Crooked Contractor Arrested for Wage Theft
February 6, 2013 8:38 am
Last Labor Day, New York Attorney General Eric Schneiderman vowed to get tough on wage theft. Monday, he made good on this promise, announcing the arrest and arraignment of Leonid Fridman, a contractor hired to work on the TWA Flight Center at John F. Kennedy Airport in 2009 and 2010. Fridman was paying union journeymen a mere fraction of their going rate, and also demanding kickbacks from workers while laundering money to cover his tracks. Fridman seems an ideal example for the AG’s tough new policies.
Schneiderman’s office issued a press release describing Fridman’s misdeeds:
“Mr. Fridman not only stole state dollars from his own workers, but he demanded kickbacks and laundered money to cover his tracks.” Attorney General Schneiderman said. “My office will continue to take action, including filing criminal charges, against employers who violate New York’s labor laws, steal taxpayer dollars and violate the public trust.”
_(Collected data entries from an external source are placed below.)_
AM05 run on L12 Ir3Nb, +1.5% biaxial strain in the (001) plane finished: density of states within about 0.2 eV of the Fermi energy = 0.418 states/eV per atom, average vF = 5.858 10⁵ m/s, E_strain = 12.00 meV per atom, mean in-plane stress (negative in compression) = 8.677 GPa
vdW-DF2 run on Cs3SO4Br [P-43m] finished: conduction-band effective mass = 0.42 mₑ
r2SCAN+D3(BJ) run on SiP [R-3m], +2% biaxial strain in the (0001) plane, other dimensions held finished: computed electronic band gap = 0.6 eV; vs experiment: unstrained SiP (Cmc21): band gap 1.71 eV
r2SCAN+D3(BJ) run on tin zirconium selenide Sn2ZrSe6 [R-3] finished: formation energy per atom = -0.7 eV per atom
PET-MAD-S 1.6 (machine-learned potential) run on wurtzite ZnTe, -1.2% biaxial strain in the (10-10) plane finished: E_strain = 2.305 meV per atom, mean in-plane stress (negative in compression) = -1.104 GPa
PET-OMat-S (machine-learned potential) run on Cd5SSe4 [R3m] finished: elastic tensor component C44 = 13.41 GPa, Poisson's ratio νH in the Hill approximation = 0.347, longitudinal wave speed cL in a polycrystal = 3.579 km/s, transverse acoustic velocity vT in polycrystalline form = 1.732 km/s, elastic Debye temperature θD = 188.3 K
PET-OMAD-S (machine-learned potential) run on cesium sodium selenide CsNaSe [P-6m2] finished: K0 = 18 GPa
PBEsol run on Sc-Hf-Cu compound Sc4HfCu [P4/mmm] finished: density of states within about 0.2 eV of the Fermi energy = 1.284 states/eV per atom, G_VRH = 37.61 GPa, Hill-averaged Young's modulus = 95.69 GPa, elastic tensor component C11 = 124.5 GPa, elastic tensor component C12 = 36.03 GPa, elastic tensor component C13 = 50.15 GPa
r2SCAN run on WMoRu4Cu2 [Amm2] finished: formation energy per atom = 0.1 eV per atom
PBEsol run on spinel Zn2SiO4 finished: highest Γ-point phonon frequency of the simulation cell = 802.4 1/cm
r2SCAN run on lanthanum silver oxide La2Ag2O5 [C2/m], -1.5% biaxial strain in the (100) plane finished: volume per atom = 15 Å^3/atom
r2SCAN run on Na2PbCl4 [Cmmm] finished: volume per atom = 27 Å^3/atom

Fridman, 60, owned and operated Millennium Commercial Corp., a Brooklyn-based company that performed tile work. …Under the Port Authority contract for the project and the Labor Law, the defendant was required to pay his employees over $50 per hour for Laborers and Mason Tenders and over $70 per hour for Tile Setters. According to court records, Fridman was aware that he was required to pay the prevailing wages but still paid his workers only $10 to $30 per hour.
Fridman’s bail was posted at $5,000, and he could face five to as many as 15 years in prison. The contractor’s callous violations are interesting in light of the recent wage theft law passed by Chicago City Council. City Council voted to pass a tough new law that could strip employers guilty of repeated, egregious wage theft of their licenses. (The “egregious” language was added by local business groups who worried that the law could affect those who would be in violation due to bookkeeping errors.)
Fridman not only violated prevailing wage laws, but underpaid his workers by over 50 percent and intimidated them into giving him kickbacks — egregious is truly the word. Perhaps state AGs will be able to more easily identify cases worthy of prosecution as wage theft continues to rise.